Topic: How to modify the root filesystem
I was having a bit of trouble with an application I was trying to run which required specific directories (so I could at least make mountpoints) off of the root filesystem. This is impossible traditionally as the chumby's / partition is a cramfs (read only) filesystem. Here is how to work around this limitation. Please bear in mind that there is a limited amount of space on the chumby, so don't add anything too large. I do not personally know what kind of error correction or size checking is done before it writes the new cramfs out, so I wouldn't suggest chancing it. I'd also highly suggest creating the directories needed to mount another cramfs or nfs mount with the real data.
First thing, you must enable ssh on the chumby and connect to it
SSH to the chumby, and determine which "disk" is mounted as your / partition
chumby:~# df -h Filesystem Size Used Available Use% Mounted on /dev/mtdblock5 34.1M 34.1M 0 100% /
Plug in a usb disk and mount it to /mnt/usb, or connect to an nfs directory with r/w access so that we can create the chumby.cramfs file. In the following example I am creating it on a usb disk.
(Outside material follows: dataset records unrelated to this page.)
Simulation summary

Compound; Symmetry; experiment; Theory; Orientation-averaged shear modulus G [GPa]; Young's modulus of a randomly oriented polycrystal [GPa]; Polycrystalline Poisson's ratio ν; Elastic tensor component C11 [GPa]; Elastic tensor component C12 [GPa]; Elastic tensor component C13 [GPa]
C15 ZrCr2; Fd-3m; -; DFT-PBEsol; 56.5; 154; 0.367; 265; 159; 159
YCrO4; I41/amd; -; B3LYP; 50.4; 134; 0.326; 209; 56.9; 85.9
cubic EuB6; #221; C11 415 GPa (single crystal, 200 K, ultrasonic), C12 42 GPa (single crystal, 200 K, ultrasonic); vdW-DF2; 107; 259; 0.207; 410; 15.6; 15.6
monoclinic LaPO4; #14; shear modulus 58 GPa (polycrystal), Young's modulus 133 GPa (monazite), Poisson's ratio 0.28 (monazite); RPBE; 39.3; 102; 0.302; 202; 67.5; 66.4
zinc-blende ZnS; #216; shear modulus 31.5 GPa (sphalerite, 298 K), Young's modulus 75 GPa (zincblende), Poisson's ratio 0.32 (polycrystal, 293 K, multispectral grade), C11 104.6 GPa (single crystal, 300 K), C12 65.4 GPa (cubic, single crystal, 93 K); revPBE+D3; 31.9; 84.2; 0.320; 103; 65.7; 65.7
half-Heusler TiNiSn; F-43m; shear modulus 67.5 GPa (half-Heusler, isotropic polycrystal, printed as c44, RUS), Young's modulus 171.6 GPa (half-Heusler, polycrystal, hot-pressed, RUS), Poisson's ratio 0.271 (half-Heusler, polycrystal, hot-pressed); r2SCAN+rVV10; 78.3; 198; 0.266; 254; 84.8; 84.8
gahnite (Al2ZnO4); -; shear modulus 95.1 GPa (gahnite, Voigt-Reuss-Hill average, Brillouin scattering), Young's modulus 242 GPa (spinel, ceramic, fully dense), C11 295 GPa (spinel, single crystal, 298 K, Brillouin scattering), C12 163 GPa (spinel, single crystal, 298 K, Brillouin scattering); HSEsol; 113; 291; 0.282; 318; 174; 174
cubic SnBaO3; #221; shear modulus 99.9 GPa (cubic, ceramic), Young's modulus 244 GPa (powder, ultrasonic pulse-echo), Poisson's ratio 0.22 (cubic, ceramic); DFT (LDA); 104; 257; 0.242; 312; 93.4; 93.4
wolframite InTaO4; P2/c; -; r2SCAN+rVV10; 76.7; 203; 0.325; 278; 163; 161
CrOCl; Pmmn; -; vdW-DF-cx; 25.8; 62.2; 0.208; 139; 23.2; 8.4
rock-salt HfC; #225; shear modulus 179 GPa (ceramic, 298 K, self-bonded sintered compact), Young's modulus 424.4 GPa (NaCl type, 298 K, sample density 11.94 g/cm3, not fully dense), Poisson's ratio 0.17 (298 K, approximate value), C11 500 GPa, C12 114 GPa (B1 NaCl, 298 K); vdW-DF3-opt2; 188; 451; 0.199; 539; 105; 105
hexagonal close-packed Os; -; shear modulus 275.2 GPa (single crystal, Hill average of measured single-crystal constants), Young's modulus 620 GPa (hexagonal, 298 K), Poisson's ratio 0.25 (hcp, 298 K, annealed), C11 749.5 GPa (single crystal, 300 K), C12 229.9 GPa (single crystal, 300 K), C13 217.8 GPa (single crystal, 300 K); vdW-DF3-opt2; 269; 664; 0.234; 759; 232; 228
alpha-Al2O3; -; shear modulus 152 GPa (corundum, ceramic, 99.5% purity), Young's modulus 380 GPa (corundum, synthetic), Poisson's ratio 0.23 (ceramic, sintered), C11 497 GPa (sapphire, single crystal), C12 163 GPa (sapphire, single crystal), C13 115 GPa (sapphire (corundum), 298 K); DFT (LDA); 163; 404; 0.239; 494; 165; 127
PbFCl-type BaClF; -; C11 71.9 GPa (sound velocities), C12 28.2 GPa (sound velocities), C13 31.9 GPa (sound velocities); optB88-vdW; 20.9; 54.8; 0.309; 77.1; 28.0; 38.0
δ-NbN; -; shear modulus 165 GPa (Voigt average of elastic constants measured by neutron scattering), Young's modulus 360 GPa (cubic, 298 K), Poisson's ratio 0.26 (sound velocity), C11 608 GPa (295 K, neutron scattering), C12 134 GPa (295 K, neutron scattering); optB88-vdW; 126; 333; 0.321; 674; 128; 128
cubic perovskite ZnKF3; -; shear modulus 39.2 GPa (Voigt average of measured elastic constants), Poisson's ratio 0.289 (perovskite, 295 K, Hill average of measured single-crystal constants, ultrasonic pulse), C11 134.5 GPa, C12 52.7 GPa; r2SCAN+D4; 40.5; 105; 0.296; 148; 55.2; 55.2
cubic perovskite ZrBaO3; -; shear modulus 97.2 GPa (polycrystal, 96% dense, 298 K), Young's modulus 243 GPa, Poisson's ratio 0.31; vdW-DF-cx; 99.1; 247; 0.246; 323; 81.3; 81.3
orthorhombic perovskite MgNaF3; -; shear modulus 46.7 GPa (single crystal, Brillouin spectroscopy); r2SCANh; 47.8; 119; 0.248; 152; 44.4; 55.9
hcp Tm; #194; shear modulus 30.4 GPa (hcp, 300 K), Young's modulus 74 GPa (hexagonal), Poisson's ratio 0.213 (polycrystal, 295 K), C11 92.5 GPa (ultrasonic velocities at room temperature), C12 33.5 GPa (ultrasonic velocities at room temperature); OFR2; 32.9; 80.4; 0.221; 94.2; 29.8; 22.2
Al2MgO4 spinel; -; shear modulus 106 GPa (294 K, impulse excitation of vibration), Young's modulus 238 GPa (ceramic), Poisson's ratio 0.27 (294 K, impulse excitation of vibration), C11 282.9 GPa (spinel, single crystal, MHz ultrasonics), C12 155.4 GPa (spinel, 293 K); optB88-vdW; 101; 256; 0.272; 265; 149; 149
cubic Laves phase Cr2Nb; -; shear modulus 79.6 GPa (experiment quoted from Chu et al. 1995), Young's modulus 214.1 GPa (experiment quoted from Chu et al. 1995), Poisson's ratio 0.34 (experiment quoted from Chu et al. 1995); revTPSS; 67.1; 185; 0.376; 324; 211; 211
tetragonal CuBiOSe; #129; Young's modulus 76.5 GPa (tetragonal, ZrSiCuAs type), Poisson's ratio 0.25; r2SCAN0; 38.7; 102; 0.317; 168; 70.8; 63.5
tetragonal ZrGeO4; #88; -; BEEF-vdW; 84.6; 222; 0.312; 374; 158; 120
α-MoSi2; -; shear modulus 164.8 GPa (tetragonal, about 95% dense, 5.991 g/cc), Young's modulus 407 GPa (ceramic, sintered), Poisson's ratio 0.165 (tetragonal, about 95% dense, 5.991 g/cc), C11 417 GPa, C12 104.2 GPa, C13 83.8 GPa; BLYP; 152; 352; 0.156; 343; 80.2; 70.2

chumby:/# dd if=/dev/mtdblock5 of=/mnt/usb/chumby.cramfs 45056+0 records in 45056+0 records out
Now that you have the cramfs image, take it back over to your linux workstation. To do this you will need to have a kernel that supports cramfs, and you will need the appropriate cramfs tools installed. It's going to vary by distribution, but google gave me an answer within about a minute for mine.
linuxbox:/root# mount -o loop -t cramfs /media/usb/chumby.cramfs /mnt/tmp
Again you are left with a read only environment, so I copied it to a new (writable) structure as such:
linuxbox:/root# mkdir /root/chumby linuxbox:/root# (cd /mnt/tmp ; tar cvfp - .)|(cd /root/chumby ; tar xvfp -)
Now you have an exact copy, so you can umount /mnt/tmp as you no longer need it. Make the changes that you want to make to this new filesystem, keeping in mind that small size is key! Again, I just created directories, I didn't add any actual files. Once you are finished, we need to recreate the cramfs filesystem
linuxbox:/root# mkfs.cramfs chumby/ rfs1.bin linuxbox:/root# zip rfs1.bin.zip rfs1.bin
Copy this back to your vfat formatted usb drive, placing it into a directory called update2/. It is very finnicky about this, so make sure you set the structure up right! Turn off your chumby and plug the usb drive in. Then, power on the chumby while pressing the touchscreen, and continue pressing it until you get into special options. Select the menu option to update the chumby, and then select update via USB.
After it finishes flashing, connect via ssh again and verify that your new directories or files are in place. Congratulations, you are done!